EVF Richard J Samuels: Security in East Asia (2015-2019)
"After decades of accepting U.S. supremacy in Asia as the foundation of its foreign and security policies, finding the right distance between the U.S. and China is the most important strategic choice facing Japan today. 'Getting it just right' with these two powers requires military and economic readjustments. The Japan-U.S. alliance is still the bedrock of Tokyo's grand strategy, but it was designed for a bipolar world that many Japanese strategists understand has passed. A rising China and a United States in relative decline are today at least equals in Japan's strategic calculus. My research in Berlin - based upon field work in Japan - will explore the shifting dynamics of East Asian security and its impact on Japan's evolving national security strategy, particularly the evolution of Tokyo's intelligence capabilities." Richard Samuels (March 2015), Einstein Foundation Close-Up
Richard Samuels is Ford International Professor of Political Science and director of the Center for International Studies and Einstein Visiting Fellow for the Research group East Asia Security at GEAS. He has been head of the MIT Political Science Department, Vice-Chair of the Committee on Japan of the National Research Council, and chair of the Japan-US Friendship Commission.
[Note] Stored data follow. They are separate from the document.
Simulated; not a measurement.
{"material": "amorphous Co₇₄B₁₉C₇", "nominal_atomic_percent": {"B": 19.0, "C": 7.0, "Co": 74.0}, "how_its_cells_were_made": "The learned potential PET-OMat-S 1.0 cooled 4 melts of about 100 atoms (starting temperature 2400 to 2500 K) at 67 to 69 K/ps, with its pressure corrected to DFT's, to 45% of their starting temperature, and then to 300 K in a few ps. VASP, in r²SCAN at one k-point, with collinear spin from a ferromagnetic start, then relaxed each glass's atoms and volume at 0 K. So fast a quench leaves more disorder than a real glass has, and the composition may really crystallise or unmix.", "cell": "Number 3 of 4. One cell's values scatter about the glass's.", "atoms_in_the_cell": {"B": 19, "C": 7, "Co": 73}, "structure": {"method": "A learned potential's quench, relaxed in r²SCAN by VASP.", "cubic_cell_side_angstrom": 9.751, "positions_angstrom": {"B": [[2.71, 4.85, 8.23], [8.8, 5.96, 1.79], [8.43, 3.88, 6.53], [5.82, 0.45, 9.34], [3.12, 5.37, 5.07], [7.35, 2.48, 6.12], [4.0, 3.58, 5.13], [5.66, 2.16, 8.63], [8.47, 0.75, 1.47], [1.8, 1.74, 3.56], [5.52, 1.55, 2.89], [0.43, 6.69, 6.88], [2.74, 7.25, 0.47], [5.62, 8.22, 4.77], [8.67, 9.71, 7.36], [6.02, 3.45, 0.03], [2.82, 0.67, 6.24], [8.97, 3.06, 9.25], [3.45, 3.09, 0.99]], "C": [[0.55, 4.55, 4.82], [5.55, 4.82, 2.78], [1.2, 7.84, 3.45], [7.57, 5.68, 8.62], [8.14, 3.37, 3.11], [1.08, 2.72, 6.88], [1.6, 4.9, 2.1]], "Co": [[0.89, 0.82, 1.88], [6.85, 8.76, 6.34], [7.65, 4.71, 0.44], [2.89, 2.68, 6.69], [1.4, 8.85, 0.27], [7.33, 1.75, 0.16], [5.01, 4.95, 1.0], [3.62, 7.39, 4.54], [6.51, 9.64, 1.56], [2.45, 1.43, 0.09], [2.06, 3.61, 4.37], [5.32, 2.67, 6.61], [4.99, 1.86, 0.85], [6.31, 3.08, 4.43], [4.25, 3.37, 2.92], [1.78, 3.07, 1.98], [1.43, 6.41, 8.74], [0.29, 4.7, 0.59], [9.54, 0.89, 9.44], [9.19, 4.9, 8.08], [1.47, 4.71, 6.58], [7.14, 6.79, 5.01], [3.9, 1.62, 4.66], [2.7, 8.37, 2.27], [5.8, 5.02, 8.37], [0.1, 9.53, 3.76], [3.21, 5.69, 2.85], [7.39, 8.82, 3.74], [1.37, 6.4, 4.68], [5.52, 6.92, 3.16], [5.07, 5.18, 4.57], [7.3, 3.3, 8.08], [4.01, 3.36, 8.83], [3.97, 6.45, 8.78], [6.86, 0.98, 7.51], [1.33, 3.25, 8.71], [9.11, 7.14, 3.47], [4.0, 9.43, 0.45], [1.06, 1.45, 5.41], [6.66, 4.79, 6.2], [9.73, 4.61, 3.04], [9.08, 2.71, 1.53], [4.09, 4.77, 6.79], [4.8, 9.31, 3.26], [6.54, 3.25, 2.04], [6.07, 0.8, 4.99], [3.29, 1.13, 2.32], [4.28, 9.13, 6.01], [9.07, 8.66, 1.51], [8.91, 6.84, 9.69], [4.69, 7.46, 1.18], [8.94, 3.11, 4.79], [9.0, 5.55, 5.64], [9.17, 2.1, 7.26], [7.25, 7.27, 1.75], [2.79, 6.78, 6.71], [2.87, 8.58, 8.19], [7.96, 7.02, 7.42], [5.22, 6.87, 6.51], [2.67, 4.95, 0.52], [8.42, 0.72, 5.43], [4.1, 0.96, 7.97], [7.38, 5.19, 3.25], [1.58, 8.67, 6.08], [6.36, 6.96, 9.43], [9.1, 8.15, 5.68], [1.08, 6.7, 1.75], [2.44, 9.56, 4.19], [7.76, 1.42, 3.21], [7.66, 9.02, 9.1], [5.33, 8.59, 8.22], [1.47, 0.79, 7.78], [0.19, 8.4, 8.08]]}}, "density": {"method": "The volume that VASP's r²SCAN gave after the learned potential's quench.", "known_error": "Against 31 measured amorphous metals it was 3% high on average, and its root-mean-square error in a change was 9%.", "g_per_cm3": 8.22}}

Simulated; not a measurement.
{"formula": "BaZnSn", "space_group": "P6_3/mmc", "property": "Mössbauer parameters", "of": {"nucleus": "119Sn"}, "method": {"name": "r²SCAN", "program": "dft", "known_error": "In our tests its isomer shifts missed 27 measured ones by 0.12 mm/s on average, and its splittings were typically a quarter off, and too large for tin(II)."}, "notes": ["The parameters are for atoms at rest. Velocities are for the γ ray of 23.87 keV. The splitting has the sign of eQVzz, for the excited level's tabulated quadrupole moment Q of −132 mb (Stone, IAEA, INDC(NDS)-0833, 2021).", "The isomer shift is against CaSnO₃ or SnO₂, from the density at the nucleus by a straight line that is fitted to the measured shifts of 27 sites. How well it ranks similar crystals hasn't been tested.", "Spin–orbit coupling is left out, which can move the gradients at and beside Sn. In our tests it moved some heavy elements' by next to nothing, and Bi's in Bi₂Se₃ by over half.", "The remaining notes are on the crystal's structure and ground state.", "A crystal with this formula and space group has been made, but this one began from another, predicted structure, and needn't have the same arrangement of atoms."], "values": {"sites": {"Sn": {"isomer_shift_mm_per_s": 1.83, "quadrupole_splitting_mm_per_s": 0.5, "Vzz_1e21_V_per_m2": -6.04, "asymmetry": 0, "Vzz_axis": "along c"}}}, "structure": {"cell": {"a": 4.671, "c": 20.128}, "sites": [["Ba", "2a", 0, 0, 0], ["Ba", "2b", 0, 0, 0.25], ["Zn", "4f", "1/3", "2/3", 0.1246], ["Sn", "4f", "1/3", "2/3", 0.6245]], "relaxed_in": "r²SCAN", "starting_structure": "a calculated one from the Alexandria database"}, "ground_state": {"method": "r²SCAN", "program": "dft", "energy_above_hull_meV_per_atom": 7, "magnetic_order": "none"}, "notes_on_the_results": {"notes": ["By Löwdin's projections, Sn's valence shell holds 1.50 s and 3.62 p electrons, of which the p orbital along the axis of Vzz holds 1.25 electrons, and the two across it 1.18 each on average. These counts move charge from anions to cations, so they compare only between sites with like neighbours, and to about 0.03 electron. In our tests an imbalance of under 0.2 electron followed the gradient poorly. In a few test crystals an s electron was worth about +3.6 mm/s of shift, and a p electron −0.4.", "The remaining notes are on the crystal's structure and ground state.", "The crystal lies 7 meV per atom above another structure of this formula, a measured one (COD 1527804) in space group P6_3/mmc too but with its atoms arranged differently."]}, "run_times": {"this_property": ["r²SCAN single point with electric field gradients (12 atoms, 784 k-points): 24 s on 16 vCPUs (Intel Xeon).", "r²SCAN single point with electric field gradients (12 atoms, 363 k-points): 31 s on 4 vCPUs (Intel Xeon).", "r²SCAN single point (12 atoms, 363 k-points): 43 s on 4 vCPUs (Intel Xeon).", "Together these used 11 vCPU-minutes."]}}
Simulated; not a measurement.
{"formula": "GdNi2B2C", "space_group": "I4/mmm", "property": "magnetic ground state among collinear orders", "method": {"name": "r²SCAN", "program": "dft", "known_error": "On compounds whose moments are Gd's in our tests, it told rightly whether a magnet has a net moment or is an antiferromagnet in 74 of 88, and gave a net moment to 14 of the 68 antiferromagnets. Its competing phases and elements may have used one too. Put on one zero, their energies agreed within 0.13 meV per atom in nine of ten, but about one magnetic run in fifty ended in another state."}, "notes": ["The moments are spins alone, and a site's is that within a sphere whose radius is about 0.4 of its atom's shortest bond.", "The polarisation is averaged over about 0.1 eV.", "In our tests r²SCAN made most magnetic metals' net moments too large, a few by over half. A weak moment can be several times too large, and even a large one may not be real."], "caution": "Some of these results are doubtful; see the notes after them.", "values": {"magnetic_order": "ferromagnetic", "kind_of_order_is_decided_in_this_method": false, "net_moment_μB_per_formula_unit": 7.28, "magnetisation_T": 1.3, "site_moments_μB": {"Gd": 6.93, "Ni": 0.12, "C": -0.03}, "spin_polarisation_at_fermi_level_percent": 4, "list_of_orders": [{"order": "spins opposed in half of the Gd–Gd pairs at 3.56 Å and half at 5.72 Å", "energy_meV_per_magnetic_atom": -1.1}, {"order": "parallel spins", "energy_meV_per_magnetic_atom": 0}, {"order": "spins opposed in none of the Gd–Gd pairs at 3.56 Å and all at 5.72 Å", "energy_meV_per_magnetic_atom": 6.5}, {"order": "spins opposed in all of the Gd–Gd pairs at 3.56 Å and half at 5.72 Å", "energy_meV_per_magnetic_atom": 6.8}]}, "measured": ["The measured magnetic order of its Gd atoms is antiferromagnetic, in a bunched, spiral-like pattern, by ¹⁵⁵Gd Mössbauer spectroscopy, at low temperature (Tomala et al., Physical Review B, 1998).", "A real order can be non-collinear, or repeat over a longer distance than any of the few arrangements that are calculated.", "Measured: saturation moment per atom 1.2 μB (single crystal, in a saturating field, 1.5 K, extraction magnetometry)."], "structure": {"cell": {"a": 3.566, "c": 10.261}, "sites": [["Gd", "2a", 0, 0, 0], ["Ni", "4d", 0, 0.5, 0.25], ["B", "4e", 0, 0, 0.3544], ["C", "2b", 0, 0, 0.5]], "relaxed_in": "r²SCAN", "starting_structure": "a calculated one from the Materials Project"}, "ground_state": {"method": "r²SCAN", "program": "dft", "energy_above_hull_meV_per_atom": 0}, "notes_on_the_results": {"notes": ["By their coarse meshes of k-points, the list's energies can be several meV off.", "The magnetic order is undecided, since the lowest states are too close to rank with confidence. One of them has opposed spins and no net moment, and the values are for another.", "No state is clearly lower than this one, of those found from four collinear starts. The list's distances and energies, per Gd, are from rougher runs with fewer k-points, on the structure relaxed from parallel spins. With the two compared states relaxed and with the full k-points, the best other state lies 0.1 meV per Gd lower. That is so slight that parallel spins are shown by convention."]}}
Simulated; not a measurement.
{"formula": "RuIr6Ga", "space_group": "P4/mmm", "property": "optical response and colour of a metal", "method": {"name": "r²SCAN", "program": "dft", "known_error": "In our tests on 21 metals, its reflectance near 633 nm missed the measured one by 4 percentage points in the median, but by 19 to 28 in copper, TiN and AuAl₂, and in an earlier test by 38 in VN."}, "notes": ["The spectrum is that of independent particles, without local fields or spin–orbit coupling. The free electrons' damping isn't calculated, but taken as 0.1 eV. The transitions between bands are smeared by 0.1 eV, and their lifetimes, which would smooth peaks and dips, are left out.", "A reflectance is a flat surface's at normal incidence, and the colour is that of its mirror reflection in daylight. They and ε are means over polarisations. The film is free-standing and has that mean ε, and the sunlight is AM1.5G. The sphere is far smaller than the wavelength, and a value for a range is a mean over photon energy.", "The lowest plasmon is taken as the first energy at which ε₁ rises through zero with an ε₂ under 2, or under 5 if that zero is sharp."], "values": {"unscreened_plasma_energy_of_free_electrons_eV": 5.58, "least_unscreened_plasma_energy_over_polarisations_eV": 4.4, "polarisation_of_plasmon_and_onset": "across c", "lowest_plasmon_eV": null, "interband_onset_eV": null, "reflectance_percent": {"450 nm": 71, "550 nm": 74, "633 nm": 73, "650 nm": 73}, "permittivity_at_633_nm": {"ε1": -17, "ε2": 48}, "interband_ε2": {"0.5 eV": 105, "0.75 eV": 70, "1 eV": 69, "1.25 eV": 72, "1.5 eV": 73, "2 eV": 47, "3 eV": 17, "5 eV": 8.9}, "plasmonic_quality_−ε1/ε2_at_633_nm": 0.34, "colour_CIELAB": {"L*": 89, "a*": -1, "b*": 2, "C*": 2}, "sunlight_absorbed_by_an_opaque_piece_percent": 27, "daylight_through_a_10_nm_film_percent": 8, "width_of_hyperbolic_range_eV": 0.0, "absorption_of_a_small_sphere_in_water_um2_per_um3": {"400 to 700 nm": 8.0, "700 to 1350 nm": 2.0}, "mean_interband_ε2_from_800_to_2500_nm": 75}, "structure": {"cell": {"a": 3.832, "c": 7.686}, "sites": [["Ru", "1a", 0, 0, 0], ["Ir", "1c", 0.5, 0.5, 0], ["Ir", "1d", 0.5, 0.5, 0.5], ["Ir", "4i", 0, 0.5, 0.2444], ["Ga", "1b", 0, 0, 0.5]], "relaxed_in": "r²SCAN", "starting_structure": "a calculated one from the Alexandria database"}, "ground_state": {"method": "r²SCAN", "program": "dft", "energy_above_hull_meV_per_atom": 32, "magnetic_order": "none"}, "notes_on_the_results": {"notes": ["The free electrons' plasma energy is 5.58 eV (6.1 across c and 4.4 along c). The plasmon is given for light polarised across c, where the crystal conducts best. That polarisation's ε₁ first rises through zero at 7.49 eV, but with an ε₂ of 4.2 that is too damped to count as a plasmon. With such a loss a zero counts only if its width is under a fifth of its energy, and this one's width is 2.25 eV. That polarisation has no plasmon up to 24 eV.", "For light polarised across c, the ε₂ of the transitions between bands is already over 1 at 0.3 eV, the lowest energy that is looked at, so no onset is given.", "The absorption of a small sphere of it in water has no strong, clear peak between 0.5 and 5 eV, but rises to 51 μm² per μm³ by 5 eV. The sphere's plasmon needs ε₁ near −3.5 and a small ε₂.", "From 0.69 eV to 1.54 eV, ε₁ is negative for one polarisation and positive for another, and that is the widest of several such stretches. But to count as hyperbolic it has to be larger in size than ε₂ in both, and no such range is 0.05 eV wide. Within that stretch it comes nearest at 0.78 eV, where ε is −21 + 84i across c and 14 + 61i along c."]}, "run_times": {"this_property": ["r²SCAN single point with independent-particle optics (8 atoms, 512 k-points, 139 bands, k·p interpolation between the k-points): 1.8 min on 4 vCPUs (AMD EPYC)."]}}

His study of the political and policy consequences of the 2011 Tohoku catastrophe, "3:11: Disaster and Change in Japan," was published by Cornell University Press in 2013. Samuels' Securing Japan: Tokyo's Grand Strategy and the Future of East Asia, was a finalist for the Lionel Gelber Prize for the best book in international affairs. Machiavelli's Children won the Marraro Prize from the Society for Italian Historical Studies and the Jervis-Schroeder Prize from the International History and Politics section of American Political Science Association. His articles have appeared in Foreign Affairs, International Security, Political Science Quarterly, International Organization, Journal of Modern Italian Studies, National Interest, Journal of Japanese Studies, and Daedalus.